▶ _What you are asked to do_
Use the passage on where Arthur Eldred lived to answer these questions.
(a) At the corner of which two streets is Eagle Scout Park located?
(b) On which street does the 1920 census place Arthur and his mother?
(c) From which high school did Arthur Eldred graduate in 1912?

▶ _Supplied passage_
□ □ □
Despite local historian Richard Woods’ claim that Eldred was an Oceanside resident, Rockville Centre has long laid claim to Eldred being one of their village. Over the years, Rockville Centre has heavily publicized its claim that Eldred was one of its own — that he lived and was raised there. It claims that he joined Troop 1 of Rockville Centre, which was later renamed Troop 40. The village has hosted numerous Boy Scout celebrations heralding its claim to fame as being the home of the first Eagle Scout. It has had countless state and local officials speak to this claim. Rockville Centre even went as far as establishing Eagle Scout Park, located at the corner of Centre Avenue and Parkwood Court, and placing a memorial to Eldred.

The confusion goes back to when Eldred became an Eagle Scout in 1912. He was listed as being from Rockville Centre when he was examined for the Eagle Scout pin. A local newspaper at that time, the Brooklyn Daily Eagle, separately referred to Eldred as “a Boy Scout of Rockville Centre, L.I.,” as well as the “first Eagle Scout…of Oceanside, L.I.”  When he traveled around the state speaking about his experiences as the first Eagle Scout, he was frequently announced as being from Rockville Centre. 

This all begs the question — where was Eldred from? And what town should rightfully claim itself “home to the first Eagle Scout?” Shortly after his father died in 1899, Eldred’s mother, Irene, moved from Brooklyn to Long Island with her two sons, Hubert and Arthur. But where exactly did they move?

A review of archival documentary evidence places the Eldred family as living in Oceanside. While the 1910 U.S. census records lists them on Silver Lane, all subsequent census records place the Eldred family as living on Terrell Avenue — still in Oceanside. The 1920 census has Arthur living with his mother on Terrell Avenue in Oceanside. The 1930 record continues to have Irene Eldred living in her house on Terrell Avenue in Oceanside.

In addition, the U.S. indexed county land ownership maps also clearly placed the Eldred family within the Oceanside hamlet. Both the 1906 and 1914 maps show Irene Eldred’s property on a sizeable plot of land north of Terrell Avenue where the street bends from its northeasterly direction to the northwest. Based on those maps, Eldred’s property encompassed the present-day sports fields, handball courts, playground and part of the parking lot at Florence A. Smith School No. 2. There is no doubt that all of the school is in Oceanside, including its track and ball fields. 

Lastly, Arthur Eldred was a student in the Oceanside School District and graduated from Oceanside High School in 1912. It is believed that he was the first person to be bestowed a New York state Regents diploma from OHS.

In regard to establishing a connection to being a resident of Rockville Centre, there is no objective, first-hand evidence, through historical documentation or otherwise, that Arthur Eldred ever lived in the incorporated village.

This exercise only examined where Eldred grew up and lived. While it undoubtedly establishes that he lived in Oceanside, it did not examine his connection to Rockville Centre’s present-day Boy Scout Troop No. 40.

Can the Village of Rockville Centere stake a claim to Eldred for his Boy Scout activities? That would require a closer review of the connection between his Boy Scout Troop No. 1 and the current Troop No. 40, but that is a story for a different day.
□ □ □
▶ _Dataset content_
DFT results

formula  symmetry  case  functional  remark  result
formation of cyclo[CH$_{2}$CH$_{2}$CH$_{2}$CH$_{2}$CH]* and H* from cyclo[CH$_{2}$CH$_{2}$CH$_{2}$CH$_{2}$CH$_{2}$]* on the HfN(100) facet with Hf/N termination  -  -  r2SCAN+rVV10//rev-vdW-DF2  the same calculation in rev-vdW-DF2 missed its lab check; the program warned about an electronic state  activation barrier from the adsorbed reactant 1.19 eV; energy of the transition state relative to the gas-phase reactant 0.60 eV
As$_{2}$Se$_{3}$  #12  C$_\text{Se}$ defect, Wyckoff position 4i, 3-fold coordinated by As, average bond length 2.64 Å  r2SCAN+rVV10 with HSE06 band edges  this method missed its lab check  transition level above valence band (0/-2) 0.27 eV; transition level below conduction band (0/-2) 0.79 eV; transition level above valence band (-2/-4) 0.61 eV; transition level below conduction band (-2/-4) 0.45 eV
oxygen vacancy near the a-HfO$_{2}$/a-InGa$_{3}$Zn$_{2}$O$_{8}$ interface  -  6.3 Å into the amorphous InGa3Zn2O8 from interface 1, total charge 0, reaction: the O vacancy + H2 → 2 H on its cations  HISS  one path at one site in one model; an end point may not be fully relaxed; the path dips below its start; not checked against measurements  forward barrier 0.89 eV; reaction energy (final less initial state) -0.76 eV
OH-terminated α-Al$_{2}$O$_{3}$(0001) with a bridging-OH coverage of 15.3 per nm²  -  reaction O-H* + O-InMe2* → (O)2InMe* + CH4 (later ligand exchange; following O-H* + InMe3 → O-InMe2* + CH4; the grafted In is bonded to one O and one OH of the surface), 1.37 nm² supercell  transition-state theory on rev-vdW-DF2//r2SCAN+rVV10  r2SCAN+rVV10 missed its lab check on barriers  log10 of the rate constant of crossing the barrier in s⁻¹ (100 °C) 1.5; log10 of the rate constant of crossing the barrier in s⁻¹ (200 °C) 3.9; log10 of the rate constant of crossing the barrier in s⁻¹ (300 °C) 5.5; log10 of the rate constant of crossing the barrier in s⁻¹ (400 °C) 6.6
gaseous Rh(acac)(C4H6)  -  name: (acetylacetonato)(butadiene)rhodium  binary-encounter-Bethe (BEB) theory on Hartree-Fock orbitals with an ωB97M-V threshold  not checked against measurements; Hartree-Fock's electronic state may differ from DFT's  total electron-impact ionization cross section at 8 eV 0.119 Å²; total electron-impact ionization cross section at 10 eV 0.617 Å²; total electron-impact ionization cross section at 12 eV 1.80 Å²; total electron-impact ionization cross section at 15 eV 4.20 Å²; total electron-impact ionization cross section at 20 eV 9.84 Å²; total electron-impact ionization cross section at 30 eV 18.8 Å²
amorphous mixed oxide of indium, gallium and zinc in the atomic proportions 3:1:1  -  Ga atom (bonded to 4 O; to 5 O without the defect; 2.78 Å from the defect) at interstitial H (charge -1; as a hydroxyl; nearest metals Ga at 2.4 Å, Zn at 2.7 Å, Ga at 2.8 Å, Zn at 2.8 Å and Zn at 3.0 Å)  HSE06 on r2SCAN geometries  such values missed their lab check; a learned potential made the glass; it may ionize in a larger cell; metals trap two of the electrons, and in HSE06 such forms are almost never as stable as charge +1; includes a lasting rearrangement of the glass  quadrupole coupling C_Q of ⁷¹Ga 23.1 MHz
gas-phase dissociation AlEtCl2 → AlCl2 + C2H5  -  -  ωB97M-V//ωB97X-D3(BJ)  not checked against measurements  bond dissociation energy at 0 K 3.42 eV
a free-standing (112) film of 6 cation layers cut from anatase (I41/amd) TiO2  -  with 1 H2O taken up on each face per 29 Å² cell  LDA on r2SCAN+rVV10 geometries  not checked against measurements; sensitive to the arrangement of H  magnitude of the difference between its faces' vacuum levels 0.00 eV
Calculations on Cs2Cd3Te4 (Ibam, no. 72) (temperature: 300) with Boltzmann equation in r2SCAN+rVV10 yield an average κL at room temperature (BTE, r2SCAN) of 0.53 W/m-K, a r2SCAN BTE phonon thermal conductivity κph in the direction of poorest heat conduction at room temperature of 0.44 W/m-K, a highest-to-lowest directional ratio of lattice thermal conductivity κl at room temperature obtained by solving the BTE with r2SCAN force constants of 1.31, a r2SCAN+vdW average phonon linewidth-to-frequency ratio at room temperature of 3.7 % and a coherence fraction κC/(κP + κC) at room temperature in vdW-corrected r2SCAN of 20 %.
Crystal	System	Theory	tin–fluorine Wiberg bond order (WBO)	Lowest Sn–OH Wiberg bond index	Highest WBI among the Sn–OH bonds
aqueous [SnF(OH)3]²⁻	seesaw, singlet	ωB97M-V/SMD//B3LYP-D4 with no outer waters	0.25	0.45	0.53
[SnF2(OH)4]2- (solvent: water)	oct., spin mult. 1	ωB97M-V/SMD//B3LYP-D4 with no outer waters	0.41	0.51	0.54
Hf3Si, (111)-oriented slab, around 7 Å in thickness by DFT (LDA) -> E_vac − E_F 4.42 eV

Computed values

| Crystal | Symmetry | System | Theory | Remark | Result | lab value |
|---|---|---|---|---|---|---|
| hcp Co | P6_3/mmc | (0001) surface plane, 6.0 Å thick film | GGA-PBE | - | net magnetic moment 1.66 μB/atom | - |
| wurtzite InP | P63mc | (11-20) surface, 4.2 Å film | GGA-PBE | - | electron affinity 3.55 eV | InP (F-43m): electron affinity 4.4 eV (approximate value) |
| tetragonal NbInN2 | P4/mmm | - | GGA-PBEsol | - | theoretical band gap 0.00 eV | - |
| MnP-type NiSi | Pnma | (100) surface, 12.8 Å film | GGA-PBE | - | theoretical band gap 0.00 eV | bulk NiSi (Pnma): band gap 0 eV (metallic, no gap) |
| monoclinic RbKLa2Te4 | C2/m | - | PET-OMat-S (machine-learned potential) | without LO-TO splitting | highest zone-center phonon frequency 138 cm-1 | - |
| tetragonal ScHfAg2 | P4/mmm | - | GGA-PBE | - | density of states within about 0.4 eV of the Fermi level 1.072 states/eV per atom | - |
| orthorhombic Ta3NbW4 | Pmmm | - | GGA-PBEsol | - | volume 16.5 Å³/atom | - |
| 1T''-NbTe2 | - | (010) surface plane, 5.4 Å thick film | rev-vdW-DF2 | - | theoretical band gap 0.00 eV | bulk NbTe2 (C2/m): band gap 0 eV (a metal, no gap) |
| CuPt-ordered Ga2PAs | - | (11-20) surface plane, 3.9 Å thick film | PBE0@PBE | - | theoretical smallest direct gap 3.271 eV | GaP0.5As0.5 (alloy, F-43m): smallest direct gap 2.04 eV (polycrystal, 1e+17 carriers per cm³, 300 K, electroreflectance) |
| In2Ga2AlAs5 | R3m | - | GGA-PBE | - | lattice constant a 4.186 Å; lattice constant c 51.42 Å; density 4.919 g/cm³; mean distance to the nearest neighbour 2.523 Å; shortest distance between two atoms 2.471 Å | - |
| rhombohedral WSSe | R3m | nanosheet, 1L | HSE06@PBE | doubtful | electron affinity 3.65 eV | - |
| monoclinic ZrSnS4 | P2/m | nanosheet, 2-layer | DFT-LDA | doubtful: the gap is so narrow that the bands may be crossed or inverted | theoretical band gap 0.06 eV | - |
| trigonal In6P3As2Sb | P3m1 | S_{As} (site 2 of 2), 1 out of 6 | GGA-PBE | doubtful: it includes the strain energy of another functional's geometry | substitution energy -0.19 eV | - |
| monoclinic WGeSi | C2/m | (100) surface plane, 12.4 Å thick film | revPBE | - | theoretical band gap 0.00 eV | - |
| tetragonal ZnCl2 | I-42d | (110) surface plane, 10.3 Å thick film | HSE06@PBE | - | theoretical band gap 5.11 eV | - |
| LiInO2 | I41/amd | (001) surface, 9.5 Å film | HSE06@PBE | - | electron affinity 4.02 eV | - |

Task: estimate the optB86b-vdW result for CoCu (P-6m2) (remark: doubtful: it includes the strain energy of another functional's geometry).
Answer: formation energy 0.16 eV/atom

Task: estimate the r2SCAN+D3(BJ)-ATM result for a sheet of Pt3Se4S2 (R3) (1 layer).
Answer: cleavage energy 0.31 J/m2

Q: What does PBEsol give for a W_Nb center in NbTiGe2Si2 (#5) (x_W = 16.7%)?
A: The density of states within about 0.4 eV of the Fermi level is 0.329 states/eV per atom.

Task: estimate the PBEsol result for a Ta_Ti center (site 1 of 2) in TiSiC2 (#156) (substitution level 1/8) (remark: doubtful: it includes the strain energy of another functional's geometry).
Answer: substitution energy 0.55 eV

Simulation summary

With r²SCAN+rVV10, we obtain for AgTlPo (#62) a DOS at EF with SOC of 0.017 per eV per atom.
Calculations on YSc₂In₃ (#123) with r²SCAN yield an Y 4d electron count per atom (filled states) of 2.2, an Y 4d-band center vs. EF (occupied states) of -2.02 eV, a Sc 3d electron count per atom (filled states) of 1.9, a Sc 3d-band center vs. EF (occupied states) of -1.72 eV, an In 5s electron count per atom (filled states) of 1.2 and an In 5s-band center vs. EF (occupied states) of -6.10 eV.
□ □ □
▶ _Answer area_
(a) Eagle Scout Park is located at the corner of Centre Avenue and Parkwood Court.
(b) The 1920 census places them on Terrell Avenue in Oceanside.
(c) He graduated from Oceanside High School.